## Selected passage
The Department of Philosophy works to ensure that each philosophy student can acquire and hone the skills and resources he or she needs to become a better philosopher, as a reader, as a discussant, and most of all as a writer.
Here are some useful resources:
Graduate students have at their disposal the resources of the David Savan Library, located on the department’s premises at the Jackman Humanities Building, 170 St. George Street, 5th floor. It contains a collection of books and periodicals in philosophy, together with tools for searching philosophy collections.
Carrels and Computers
Graduate students are assigned study carrels in the department which have hook-ups for notebook computers; they also have exclusive use of a room containing printers and computers. Wireless connectivity is available throughout the department and campus.
Philosophy Colloquia are held 3-4 times each year. They features invited speakers from other universities on a wide range of philosophical topics. All members of the faculty and graduate students are expected to attend. A reception in honour of the speaker is held following the lecture.
View all colloquia in our Events listings.
Special Lecture Series
The department hosts several endowed lecture series. The Jerome S. Simon Lectures are a biennial series of colloquia given by a philosopher of international distinction. Recent Simon lecturers have included:
- David Velleman of the University of Michigan (“The Self as Narrator”, 2002-3)
- David Wiggins (“Objectivity in Ethics”, 2004-5)
- Anil Gupta of the University of Pittsburgh (“Two Types of Inquiry”, 2006-7)
- Barbara Herman of UCLA (“Sources of Moral Content” and “Acting Against Principle”, 2008-9)
- John Campbell of UC-Berkeley (“The Epistemic Role of Consciousness” and “The Causal Role of Consciousness”, 2010-11).
Other endowed lecture series include the Edith Bruce Memorial Lectures, the Roseman Lectures in Practical Ethics, and the University College Priestly Lectures.
- Language, Epistemology, Mind, and Metaphysics
- Ethics and Political Philosophy
- Logic and Philosophy of Science
- History of Philosophy
- Continental Philosophy
The Group Talks are open to all interested faculty and students. View all Group Talks in our Event listings.

## Problem statement
According to the page on resources for philosophy students, on which floor of the Jackman Humanities Building is the David Savan Library?

## Provided material

DFT results

intermetallic CrFePt₂ (#25) by DFT-r2SCAN (remark: not the ground state) -> density of states within about 0.4 eV of the Fermi level 0.933 states/eV per atom, spin polarisation near the Fermi level 14.20 %, largest spin moment on one atom 3.184 μB
hafnium titanium tantalum silicide Hf₃TiTa₄Si₄ (#38), -3% [010] uniaxial strain, lateral dimensions fixed by DFT-HSE06 -> density of states within about 0.4 eV of the Fermi level 0.345 states/eV per atom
Ta2MoWSe8 (Imm2, No. 44), antimony at the selenium position (site 2 of 4), 12.5% Sb by r2SCAN+rVV10 → density of states within about 0.4 eV of the Fermi level 0.318 states/eV per atom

Na2TiF6 (sodium hexafluorotitanate) (P-31m) by LDA -> calculated widest DOS gap near the Fermi level E_F 5.036 eV, calculated energy gap between occupied and unoccupied states 5.036 eV
FeF3 (iron(III) fluoride) (I4_1/amd), Co_Fe, 1 in every 8 substituted by PBEsol -> net magnetic moment of the simulation cell (spin only) 1 μB, largest single-site spin moment (m_max) 3.955 μB
Sn2Al2Ba(100) slab (P4/nmm), slab thickness = 10.1 Å by r2SCAN -> DOS within ~0.2 eV of E_F 0.347 states/eV per atom
NbTa2Hf3C6 (P-1), neutral Nb_Hf (site 1 of 2), simulation box of 24 atoms by PBEsol+DMFT -> maximum PM-phase persistent d-shell moment 0.079 μB, maximum equal-time d-shell moment 1.659 μB
AgPt7 (Fm-3m), neutral Pt_Ag, simulation box of 32 atoms by HISS -> DOS within ~0.4 eV of E_F 0.923 states/eV per atom
Ga3Pd4La2Si (C222), Hg_Ga (4-fold site), 1 in every 9 substituted by r2SCAN+D3(BJ) (remark: doubtful: it includes the strain energy of another functional's geometry) -> substitution energy 1.05 eV
ScTe (P63/mmc), N substituting for Te (site 2 of 2), 1 in 16 by r2SCAN -> DOS within ~0.4 eV of E_F 0.626 states/eV per atom
IrCuS2(100) slab (C2/m), slab thickness = 5.8 Å by PBEsol (remark: doubtful: the cells may differ in a second way, such as a distortion that only some of them made, so their differences needn't come from the stated change) -> electron affinity (EA) 3.93 eV
Nb2TiAs (P1), neutral v_Ti, simulation box of 32 atoms by optB88-vdW -> DOS within ~0.4 eV of E_F 0.871 states/eV per atom
kullerudite (nickel diselenide), (001)-oriented surface, slab thickness = 5.4 Å by LDA (remark: doubtful: it includes the strain energy of another functional's geometry) -> surface energy 0.67 J/m²
PdCaSeO6(11-20) slab (P312), slab thickness = 5.0 Å by HISS -> calculated band gap 3.19 eV
ZrMgSe2(10-10) slab (P6_3/mmc), slab thickness = 9.6 Å by LDA (remark: doubtful: it includes the strain energy of another functional's geometry) -> surface energy 1.16 J/m²
GaFe3 (Pm-3n), Mn_Fe, 1 in every 24 substituted by r2SCAN+rVV10 -> substitution energy 0.16 eV
AlZr2Si2 (Immm) by r2SCAN -> DOS within ~0.2 eV of E_F 0.414 states/eV per atom
Zn2Cd2S3Se (Fmm2), Cl_S (site 2 of 2), 1 in every 12 substituted by HSE06 -> calculated widest DOS gap near the Fermi level E_F 2.074 eV, calculated energy gap between occupied and unoccupied states 0.000 eV
Cu4AgGd (F-43m), neutral Ag_Cu, 24-site supercell, all Δμ = 0 relative to the elemental phases by r2SCAN -> E_f 0.32 eV
Ti2NbZn3 (P4/mmm), (110) surface, 7.9 Å film by PBEsol+DMFT -> maximum PM-phase persistent d-shell moment 0.913 μB, maximum equal-time d-shell moment 1.940 μB, m*/m_band 1.562
CuPdSr2As2 (P-6m2) by HISS (remark: doubtful) -> DOS within ~0.4 eV of E_F 0.184 states/eV per atom
ordered Cs0.75K0.25Cl (Cmmm), neutral v_K, simulation box of 32 atoms by TM -> net magnetic moment of the simulation cell (spin only) 0.985 μB, largest single-site spin moment (m_max) 0.084 μB
Zn2Rh4HfMg (P4/mmm), neutral Rh_Mg, simulation box of 32 atoms by vdW-DF3-opt2 -> DOS within ~0.4 eV of E_F 0.526 states/eV per atom
Ta3WAs4 (Cc) by vdW-DF2 (remark: doubtful: it includes the strain energy of another functional's geometry) -> E_mix (ref. WAs and TaAs, both Pnma) -13.79 meV per atom
Ba2RuInO6 (Fm-3m), N substituting for O, 1 in 18 by r2SCAN+D3(BJ) (remark: not the ground state; doubtful: it includes the strain energy of another functional's geometry) -> substitution energy 4.12 eV
Sn3In2Ni6Sb (Pmm2) by PBEsol+DMFT -> maximum PM-phase persistent d-shell moment 0.058 μB, maximum equal-time d-shell moment 0.965 μB, m*/m_band 1.218
Au2InSb(11-20) slab (P-6m2), slab thickness = 4.3 Å by sX-LDA -> calculated band gap 0.00 eV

Simulation summary

Calculations on Si-site Ga (Ga_Si) (4-fold site) in PuPt2Si2 (Cmme) (substitution level 1/12) with DFT-PBEsol (remark: not the ground state) yield a substitution energy E_sub of 0.40 eV.
With DFT-HSE06, we obtain for Ba4SiGeTe8 (Pm) a calculated band gap of 1.40 eV.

compound & symmetry & system & method & remark & hole mass (harmonic mean over directions) [m_e] \\
\hline
monoclinic C$_{5}$H$_{6}$N$_{4}$O & P2$_{1}$, No. 4 & - & rVV10 & doubtful: the cell isn't fully relaxed & 7.468 \\
rhombohedral Ba$_{2}$BiCl & R$\bar{3}$m, No. 166 & - & SCAN+rVV10 & - & 0.514 \\
Ac2SiI2 & P-3m1 & - & rev-vdW-DF2 & doubtful: the gap is so narrow that the bands may be inverted & 0.408 \\
monoclinic HfPt$_{2}$S$_{6}$ & C2/m, No. 12 & - & vdW-DF-cx & - & 0.769 \\
wurtzite LiBr & - & under an applied pressure of 4.5 GPa & DFT (PBEsol) & - & 0.871 \\
monoclinic C$_{16}$H$_{6}$F$_{4}$N$_{2}$O$_{2}$ & P2$_{1}$/c, No. 14 & under an applied pressure of 4 GPa & r²SCAN+D3(BJ)-ATM & doubtful & 3.059 \\
monoclinic Sn$_{6}$H$_{14}$O$_{5}$ & C2, No. 5 & under an applied pressure of 3 GPa & r²SCAN+D3(BJ) & - & 1.178 \\
MgLa2SiO6 & R-3 & -3.6% biaxial strain in the (0001) plane, other dimensions held & SCAN & doubtful & 1.758 \\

ZnOsF$_{6}$ (P3, No. 143) / SOGGA / volume: 13.1 Å³/atom
Cd$_{2}$SnSeS$_{3}$ (P1, No. 1) / GGA-PBEsol / volume: 25.5 Å³/atom
Re$_{3}$Fe$_{3}$AlGa (Fmmm, No. 69) / PET-OMat-S (machine-learned potential) / volume: 13.5 Å³/atom
MgZn$_{4}$S$_{4}$Se (Imm2, No. 44) / HSE / volume: 21.1 Å³/atom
First-principles data

LDA predicts that trigonal ordered In₀.₅Ga₀.₅S₀.₅Se₀.₅ [P3m1] (ε_biax = -3% in the (0001) plane) has an electron effective mass m* of 0.12 m_e.
AM05 predicts that monoclinic In₂SiGeO₇ [Cm] has an electron effective mass m* of 0.30 m_e.
r2SCAN predicts that NaCuS [P4/nmm] has an electron effective mass m* of 0.18 m_e.
PBEsol gives hexagonal PbFCl [P6₃/mmc] (+1% strain along [0001], no Poisson relaxation) (remark: doubtful) an electron effective mass m* of 0.58 m_e.
PBEsol predicts that cubic ordered Na₀.₂₅Li₁.₇₅O [P4̄3m] has an electron effective mass m* of 0.61 m_e.
GFN1-xTB (tight binding) predicts that moissanite-6H (silicon carbide) (ε_biax = -2% in the (0001) plane) has an electron effective mass m* of 0.61 m_e. Experiment gives unstrained SiC (6H, P63mc) an electron mass of 0.69 m_e.
PBEsol gives monoclinic HfGeSiO₆ [P2] an electron effective mass m* of 0.64 m_e.
mBJ predicts that tetragonal ordered Ba₀.₅Sr₀.₅HfO₃ [P4/mmm] has an electron effective mass m* of 0.55 m_e.
r2SCAN+rVV10 gives rhombohedral PbSc₂Te₄ [R3̄m] an electron effective mass m* of 1.46 m_e.
LDA predicts that monoclinic In₃Ga₂AlP₆ [Cm] (ε_biax = +2.25% in the (001) plane) has an electron effective mass m* of 0.10 m_e.
GLLB-SC gives SiO2 [C2/c] (-2.25% uniaxial strain along [100]) an electron effective mass m* of 0.58 m_e. Experimentally, SiO2 (amorphous) has an electron mass of 0.5 m_e (film, tunnelling effective mass, thermally grown thin oxide, Fowler-Nordheim tunnelling).
WC gives rhombohedral ordered KCl₀.₆Br₀.₄ [R3̄m] ([0001]–[112̄0] shear strain: +3.6%) an electron effective mass m* of 0.42 m_e.
PBEsol gives Cd2Mg6S5Se3 [P3m1] (+3% biaxial strain in the (0001) plane) an electron effective mass m* of 0.20 m_e.
PBE gives GeSi2 [Cm] (+0.75% uniaxial strain along [001]) an electron effective mass m* of 0.29 m_e.
PBEsol gives HfGeO4 [P-4m2] an electron effective mass m* of 0.25 m_e.
PBE+U predicts that KLaTi2O6 [Amm2] (+1.2% shear strain between [001] and [100]) has an electron effective mass m* of 1.07 m_e.
r2SCAN predicts that an atomically thin sheet of magnesium alanate (both in-plane lattice constants changed by +1%) has an electron effective mass m* of 0.40 m_e.
r2SCAN+D3(BJ)-ATM predicts that LiNbS3 [R3c] has an electron effective mass m* of 0.72 m_e.
r2SCAN+rVV10 gives orthorhombic Sn₂SbVO₆ [Amm2] (remark: doubtful) an electron effective mass m* of 1.81 m_e.
r2SCAN predicts that orthorhombic ordered Ge₀.₃₇₅Si₀.₆₂₅ [Amm2] ((100) in-plane biaxial strain of +2%, no out-of-plane cell relaxation) has an electron effective mass m* of 0.20 m_e.
r2SCAN gives rhombohedral Cs₂LiInCl₆ [R3̄m] an electron effective mass m* of 0.83 m_e.
LDA gives monoclinic ordered SnS₁.₅Se₀.₅ [Cm] (under an applied pressure of 1.5 GPa) (remark: doubtful) an electron effective mass m* of 0.30 m_e.
LDA gives orthorhombic ordered Sc₀.₄In₀.₄Ga₀.₂N [Imm2] an electron effective mass m* of 0.17 m_e.
PBE predicts that GeSi5N8 [I-4] (+1.5% biaxial strain in the (001) plane) has an electron effective mass m* of 0.77 m_e.
PBE gives trigonal ordered Mg₀.₁₂₅Zn₀.₈₇₅S [P3m1] (ε_biax = +1% in the (0001) plane) an electron effective mass m* of 0.18 m_e.
PBEsol gives orthorhombic Al₂B₂N₃As [Pmm2] (under an applied pressure of 2 GPa) an electron effective mass m* of 0.30 m_e.
r2SCAN gives orthorhombic BaSi₆N₈ [Imm2] ([001]–[010] shear strain: +5.4%) an electron effective mass m* of 1.08 m_e.
PBE gives monoclinic ordered CdSn₀.₅Si₀.₅N₂ [Pc] an electron effective mass m* of 0.13 m_e.
PBEsol predicts that trigonal In₄ScAlN₆ [P3m1] has an electron effective mass m* of 0.12 m_e.
revPBE gives monoclinic Pb₃Hf₂SnO₉ [Cm] (remark: doubtful) an electron effective mass m* of 0.36 m_e.
r2SCAN predicts that monoclinic ordered Mg₀.₁₂₅Cd₀.₅Zn₀.₃₇₅O [Pm] ([001] axis strained uniaxially by -1.2%) has an electron effective mass m* of 0.15 m_e.
r2SCAN gives trigonal Zn₃S₂Te [P3m1] an electron effective mass m* of 0.16 m_e.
Calculated properties

PbV2O10P2 (P21/c, monoclinic) / r2SCAN+U / separation of the two highest valence bands in the VBM spin channel: 0.00 eV
TlCeP2Se6 (P21/c) / r2SCAN+rVV10 / separation of the two highest valence bands in the VBM spin channel: 0.00 eV / energy distance to the opposite-spin VBM: 0.41 eV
crystal; space group; case; functional; remark; computed band-gap energy [eV]; experiment
Al5As2Sb3; I-4m2; (001)-plane biaxial strain: +1%; MS0; -; 1.32; -
Li4NCl; R-3m; -; PBE0@PBE; -; 3.55; -
1T-NbSe2; -; at 8 GPa; MN12-SX; -; 0.00; NbSe2 (trigonal prismatic polymorph) at ambient pressure: band gap 0 eV (a metal, no gap)
Mo4C; I41/amd; -; vdW-DF3-opt2; -; 0.00; -
RuSn2; I4/mcm; (110)-plane biaxial strain: -1%; DFT (PBEsol); -; 0.00; -
Rb2LiRhBr6; P-3m1; under uniaxial strain of +3% in the [11-20] direction; SCAN; -; 1.93; -
CsSnBr3; I4/mcm; -; HISS; -; 1.27; -
InFeB2O6; R-3; -; DSH; not the ground state; 5.95; -
Ag2SrCdCl6; R3; -; HSE06 hybrid DFT; -; 3.76; -
Rb2H2SSe; Pm; -; HSE06 hybrid DFT; -; 3.93; -
Cs2Na2Cd2Te3Se; C2; -; HSE06 hybrid DFT; -; 2.04; -
YGa4AlN6; P3m1; -; DD-PBE0; -; 3.18; -
MgCdMn4Te6; P3m1; -; optB88-vdW; "not the ground state; doubtful: the gap is so narrow that the bands may be crossed or inverted"; 0.03; -
Cd2GeSiN4; I-4; on the lattice of Zn2GeSiN4; DD-RSH-CAM; -; 3.93; -
CaHg2ZnS4; P3m1; -; CAM-B3LYP; -; 3.93; -
Ga2Al3P2N3; R3m; -; HSE06 hybrid DFT; -; 0.00; -
CsNaMoCl6; P312; (0001)-plane biaxial strain: +1.2%; HSE06 hybrid DFT; -; 1.53; -
Sr2HfPtO6; C2/m; -; MS0; -; 2.15; -
TiO2; Pa-3; using the GeO2 cell parameters; DD-RSH-CAM; -; 3.77; unstrained TiO2 (phase not stated): band gap 3.03 eV (0 K)
Zn5SSe4; R3m; -; GW (G0W0@PBEsol); -; 2.46; ZnS0.2Se0.8 (P63mc): band gap 2.84 eV (nanostructure, UV-vis absorption edge)
Mg5Cu3; Cmmm; using the Mg5Au3 cell parameters; HSE06 hybrid DFT; -; 0.00; -
GaAsS4; I-4; -; AM05; -; 1.80; -
V3C2; R-3c; -; r2SCAN meta-GGA; -; 0.00; -
AuSbF6; R-3; -; HSE06 hybrid DFT; -; 2.67; -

## Completed task
The 5th floor.